Closed snomos closed 8 years ago
Note that the set of characters considered part of legal words varies a bit from language to language. E.g. is colon ":" not part of words in English, Danish and Norwegian (and presumably Greenlandic), whereas it could or could not be a part of a legal word in Swedish, Finnish and the Sámi languages, where it is used as a separator between a stem and inflectional endings for acronyms, digits etc:
CD:s (from SME), TV:n (swe)
For these languages it is not a part of the word if it is the last char in the word - in that case it could be an indication of direct speech coming next, just as in e.g. Danish.
Fixed in latest versions, http://apertium.projectjj.com/spellers/ Btw, the 2015.292.177 part is an absolute timestamp, with minute precision.
The concern about which characters are legal where, is already part of the algorithm. The verbatim input is always tested first, before any manipulation to find a valid form is attempted.

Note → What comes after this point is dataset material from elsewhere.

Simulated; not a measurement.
{"reaction": "ZrBr(NMe2)3 → ZrBr(NMe2)2 + NMe2", "what": "Loss of NMe2 from bromotris(dimethylamido)zirconium as a radical, in the gas", "ligands": {"NMe2": "dimethylamido"}, "about": "Each species is calculated as one uncharged molecule in vacuum, in its lowest form found, whatever its form in a real solid, liquid or vapour. Molecules are chosen to fill series, and some have never been made.", "series": ["Loss of NMe2 from MBr(NMe2)3 as a radical, in the gas", "Loss of X from ZrBrX3 as a radical, in the gas", "Loss of NMe2 from Zr(NMe2)3Z as a radical, in the gas"], "method": {"program": "The DFT code, in Gaussian basis sets, with all electrons and scalar relativity (X2C).", "structures": "Shapes, conformers and spins were searched with the learned potential OrbMol-v2. The lowest few of each spin were then relaxed in PBE0-D3(BJ), which also gave the harmonic vibrations. That used x2c-TZVPPall on C and H, and the energies' basis on other atoms.", "energies": "Single points on those structures, each with a search for lower electronic states, in x2c-TZVPPall (quadruple zeta from K on) with added diffuse functions, and with no counterpoise correction. Open shells are unrestricted, and so is a singlet where that lowers it. Each species has the spin that is lowest in ωB97M-V, which is the main method. ωB97M(2) is a double hybrid. Its second-order term can fail badly for a partly filled d shell, above all in the first row.", "CCSD(T)": "On restricted Hartree–Fock orbitals, in x2c-TZVPPall, plus MP2's change on going to x2c-QZVPPall with added diffuse functions. Hf to Hg instead have cc-pwCVTZ-PP and cc-pwCVQZ-PP, with core potentials. The valence is correlated, with any shells just under it, and the rest is frozen. It isn't extrapolated to a complete basis.", "thermal_terms": "An ideal gas at 1 bar, of rigid rotors with PBE0-D3(BJ)'s unscaled harmonic vibrations. The entropy of modes under about 100 cm⁻¹ is damped by Grimme's formula. Only one conformer counts, so entropies and free energies of floppy molecules are rough. All the methods share these terms, and the spin–orbit shift.", "charges_and_bond_orders": "Intrinsic charges and spin populations come from the DFT code's own form of intrinsic atomic orbitals, and bond orders are Wiberg–Mayer indices in similar orbitals.", "spin_orbit_coupling": "Its shift is that of self-consistent two-component PBE0, in a triple-zeta basis with spin–orbit core potentials on heavy atoms. A light degenerate radical has its first-order lowering instead, and a free F, Cl or Br atom has its hydride's shift plus that lowering (an atom's from the DFT code's built-in PBE atom)."}, "check_against_measurements": "This reaction counts as unchecked, as the check had too few cases like it. On 30 measured transition metals' bond enthalpies (nearly all to F, Cl or methyl, and none of them to Zr or Hf), ωB97M-V is off by a mean of 18 kJ/mol (4.8%), and passes the marks that were set beforehand.", "check_of_the_search": "Of 139 random reactions that were searched again, with 2.5 times the effort and other random starts, 0 of 263 species and 2 of 32 saddles came out over 4 kJ/mol lower. The largest fall in a barrier was 41 kJ/mol (13%). The reaction enthalpies moved by a mean of 0.1 kJ/mol (0.04%). That leaves out 1 whose repeat hadn't ended.", "products_less_reactants": {"enthalpy_at_298_K_kJ_per_mol": {"ωB97M-V": 378.3, "PBE0-D3(BJ)": 363.7, "r²SCAN-D4": 355.3, "ωB97M(2)": 384.9, "CCSD(T)": 385.3}, "agreement": "The 5 values agree on its sign. They span 30 kJ/mol, or 8% of ωB97M-V's.", "its_parts_kJ_per_mol": {"ωB97M-V electronic energy": 388.2, "spin–orbit shift": -0.1, "PBE0-D3(BJ) zero-point energy": -11.6, "heating to 298 K": 1.8}, "PBE0-D3(BJ)_entropy_at_298_K_J_per_mol_K": 199, "ωB97M-V_Gibbs_energy_at_1_bar_kJ_per_mol": {"298 K": 319, "500 K": 278, "700 K": 237}, "D3(BJ)_dispersion's_part_of_PBE0's_value_kJ_per_mol": 21.2}, "the_broken_bond_in_PBE0-D3(BJ)": {"ligand": "NMe2", "distances_Å": {"Zr–N": 2.019}, "bond_order": 1.04, "relaxed_force_constant_N_per_m": 307, "ligand's_intrinsic_charge_e": -0.27, "ligand's_Bader_charge_e": -0.54, "electronic_energy_to_part_the_unrelaxed_fragments_kJ_per_mol": 403, "their_relaxation_afterwards_kJ_per_mol": {"the rest": -28, "the ligand": -2}}, "ceilings_on_the_rate": {"method": "A rough ceiling, as no path was searched: the equilibrium constant, times the rate at which the two products would rejoin if every collision of hard spheres 5 Å across did so, and at most kT/h. A barrier to rejoining, a change of spin or the need to line up makes the real rate lower, perhaps by powers of ten. It's the forward rate alone, in the high-pressure limit, so a small molecule at a reactor's pressure can be far slower, and a surface far faster. The rates aren't checked against measurements, and an error of 10 kJ/mol changes one 8-fold at 300 °C. The methods share their entropies, whose error can be tenfold too, and isn't in the spread.", "200 °C": {"log10_of_the_rate_per_s": {"ωB97M-V": -21.5, "PBE0-D3(BJ)": -19.9, "r²SCAN-D4": -18.9, "ωB97M(2)": -22.2, "CCSD(T)": -22.2}, "spread_across_methods_in_powers_of_ten": 3.3, "in_ωB97M-V": {"set_by": "the products' parting", "ΔH_kJ_per_mol": 377, "log10_of_the_prefactor_of_exp(−ΔH/RT)_per_s": 20.1}}, "300 °C": {"log10_of_the_rate_per_s": {"ωB97M-V": -14.2, "PBE0-D3(BJ)": -12.9, "r²SCAN-D4": -12.1, "ωB97M(2)": -14.8, "CCSD(T)": -14.8}, "spread_across_methods_in_powers_of_ten": 2.7, "in_ωB97M-V": {"set_by": "the products' parting", "ΔH_kJ_per_mol": 375, "log10_of_the_prefactor_of_exp(−ΔH/RT)_per_s": 20.0}}, "400 °C": {"log10_of_the_rate_per_s": {"ωB97M-V": -9.1, "PBE0-D3(BJ)": -8.0, "r²SCAN-D4": -7.3, "ωB97M(2)": -9.6, "CCSD(T)": -9.6}, "spread_across_methods_in_powers_of_ten": 2.3, "in_ωB97M-V": {"set_by": "the products' parting", "ΔH_kJ_per_mol": 374, "log10_of_the_prefactor_of_exp(−ΔH/RT)_per_s": 19.9}}}, "species": [{"species": "ZrBr(NMe2)3", "name": "bromotris(dimethylamido)zirconium", "formula": "C6H18BrN3Zr", "spin": "singlet", "starts_relaxed": {"by the learned potential": 32, "by DFT, until clearly higher": 1}, "in_PBE0-D3(BJ)": {"bonds_to_the_centre": [{"ligand": "Br", "count": 1, "distances_Å": {"Zr–Br": 2.574}, "bond_order": 0.79, "relaxed_force_constant_N_per_m": 151, "ligand's_intrinsic_charge_e": -0.49}, {"ligand": "NMe2", "count": 3, "distances_Å": {"Zr–N": 2.019}, "bond_order": 1.04, "relaxed_force_constant_N_per_m": 307, "ligand's_intrinsic_charge_e": -0.27}], "angles_degrees": {"Br–Zr–N": [110, 111], "N–Zr–N": [108]}, "centre's_charge_e": {"intrinsic": 1.29, "Bader": 2.33}, "dipole_moment_D": 3.58, "highest_filled_level_eV": -6.46, "orbital_gap_eV": 6.06, "zero_point_energy_kJ_per_mol": 643.2, "entropy_at_298_K_J_per_mol_K": 564, "strongest_harmonic_infrared_bands_[cm⁻¹,km/mol]": [[978, 351], [1294, 154], [2977, 492], [3020, 193], [3045, 161]], "atoms_Å": "Zr 0.000 0.000 0.000; Br -1.655 0.951 -1.727; C 0.494 -3.148 0.067; N -0.314 -1.976 0.267; C -1.668 -2.281 0.671; H 0.580 -3.740 0.988; H 1.502 -2.868 -0.243; H 0.071 -3.806 -0.705; H -2.189 -2.896 -0.074; H -1.698 -2.813 1.631; H -2.258 -1.363 0.791; C -0.065 2.362 1.690; N -0.226 0.929 1.778; C -0.590 0.480 3.094; H -0.986 2.896 1.959; H 0.741 2.723 2.343; H 0.188 2.667 0.666; H -0.708 -0.605 3.108; H -1.535 0.930 3.430; H 0.177 0.743 3.835; C 3.031 0.979 -0.089; N 1.903 0.264 -0.621; C 2.161 -0.328 -1.913; H 3.897 0.318 0.050; H 3.346 1.792 -0.757; H 2.784 1.413 0.881; H 2.433 0.427 -2.663; H 2.970 -1.070 -1.869; H 1.270 -0.844 -2.295"}}, {"species": "ZrBr(NMe2)2", "name": "bromobis(dimethylamido)zirconium", "formula": "C4H12BrN2Zr", "spin": "doublet", "⟨S²⟩_in_ωB97M-V": 0.752, "starts_relaxed": {"by the learned potential": 32, "by DFT, until clearly higher": 1}, "in_PBE0-D3(BJ)": {"bonds_to_the_centre": [{"ligand": "Br", "count": 1, "distances_Å": {"Zr–Br": 2.544}, "bond_order": 0.9, "relaxed_force_constant_N_per_m": 159, "ligand's_intrinsic_charge_e": -0.45}, {"ligand": "NMe2", "count": 2, "distances_Å": {"Zr–N": 2.012}, "bond_order": 1.08, "relaxed_force_constant_N_per_m": 311, "ligand's_intrinsic_charge_e": -0.26}], "angles_degrees": {"Br–Zr–N": [120], "N–Zr–N": [120]}, "centre's_charge_e": {"intrinsic": 0.97, "Bader": 1.8}, "centre's_intrinsic_spin_population": 1.08, "dipole_moment_D": 3.6, "highest_filled_level_eV": -4.53, "orbital_gap_eV": 3.27, "zero_point_energy_kJ_per_mol": 428.8, "entropy_at_298_K_J_per_mol_K": 484, "strongest_harmonic_infrared_bands_[cm⁻¹,km/mol]": [[560, 77], [978, 215], [1293, 90], [2986, 366], [3030, 112]], "atoms_Å": "Zr 0.000 0.000 0.000; Br -2.130 -0.796 1.141; C 0.413 2.276 1.864; N 0.971 1.616 0.704; C 2.170 2.254 0.230; H 1.120 2.276 2.705; H 0.149 3.319 1.645; H -0.498 1.772 2.203; H 2.572 1.738 -0.645; H 1.983 3.296 -0.059; H 2.954 2.258 0.999; C -0.041 -2.138 -2.061; N 0.708 -0.988 -1.603; C 1.879 -0.739 -2.402; H -0.924 -2.305 -1.436; H -0.389 -2.005 -3.094; H 0.565 -3.053 -2.024; H 1.617 -0.547 -3.451; H 2.429 0.131 -2.036; H 2.567 -1.595 -2.383"}}, {"species": "NMe2", "name": "dimethylaminyl radical", "formula": "C2H6N", "smiles": "C[N]C", "spin": "doublet", "⟨S²⟩_in_ωB97M-V": 0.754}], "run_times": ["search over shapes, conformers and spins, with the learned potential OrbMol-v2, 3 runs (9 to 29 atoms): 11 to 242 s each on 4 vCPUs (AMD EPYC).", "PBE0-D3(BJ) relaxations and vibrations, in the DFT code (29 atoms): 513 s on 16 vCPUs (AMD EPYC).", "single points in four functionals, with PBE0's charges and bond orders, in the DFT code (29 atoms): 246 s on 16 vCPUs (AMD EPYC).", "PBE0-D3(BJ) relaxations and vibrations, in the DFT code (20 atoms): 716 s on 8 vCPUs (AMD EPYC).", "single points in four functionals, with PBE0's charges and bond orders, in the DFT code (20 atoms): 372 s on 8 vCPUs (AMD EPYC).", "PBE0-D3(BJ) relaxations and vibrations, in the DFT code (9 atoms): 16 s on 4 vCPUs (AMD EPYC).", "single points in four functionals, with PBE0's charges and bond orders, in the DFT code (9 atoms): 31 s on 4 vCPUs (AMD EPYC).", "PBE0 single points without and with spin–orbit coupling, in the DFT code, 2 runs (20 to 29 atoms): 57 to 202 s each on 8 vCPUs (AMD EPYC).", "CCSD(T) in a triple-zeta basis, and MP2 in a quadruple-zeta one, in the DFT code, 2 runs (20 to 29 atoms): 65 to 69 s each on one H200.", "PBE0 single points without and with spin–orbit coupling, in the DFT code (9 atoms): 23 s on 4 vCPUs (AMD EPYC).", "CCSD(T) in a triple-zeta basis, and MP2 in a quadruple-zeta one, in the DFT code (9 atoms): 28 s on 8 vCPUs (AMD EPYC).", "PBE0-D3(BJ) single points of the two unrelaxed fragments, in the DFT code (20 atoms): 50 s on 8 vCPUs (AMD EPYC)."]}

Whether MS Word cares about it is another matter. I have no control whatsoever over what MS Word decides to send to the speller as a token, nor can I inspect the context of a given token. I get what I get, and I better be happy with it.
It seems that MS Word is still confused, at least the latest nightly build is still giving red underlines under these characters. MS Office 2010, 13, 16, Win7, 8, 10.
There was an issue with trailing non-alphanumerics, fixed in latest builds.
My test text for sme: –Finnmárkku– (báhppa) () [vákten láhkai] vákten ládjii vákten ládje Finnmárkkubáhppa –artistta guovttis– artisttaguovttis Innst. O. Nr CD:s
yielding:
The following text will trigger a red underline in MS Word using the SME speller (version: Divvun-sme-2015.292.177.msi, 2015-10-19, 02:57):
– Fertejit čielga njuolggadusat
The words are accepted, but not the initial EN DASH.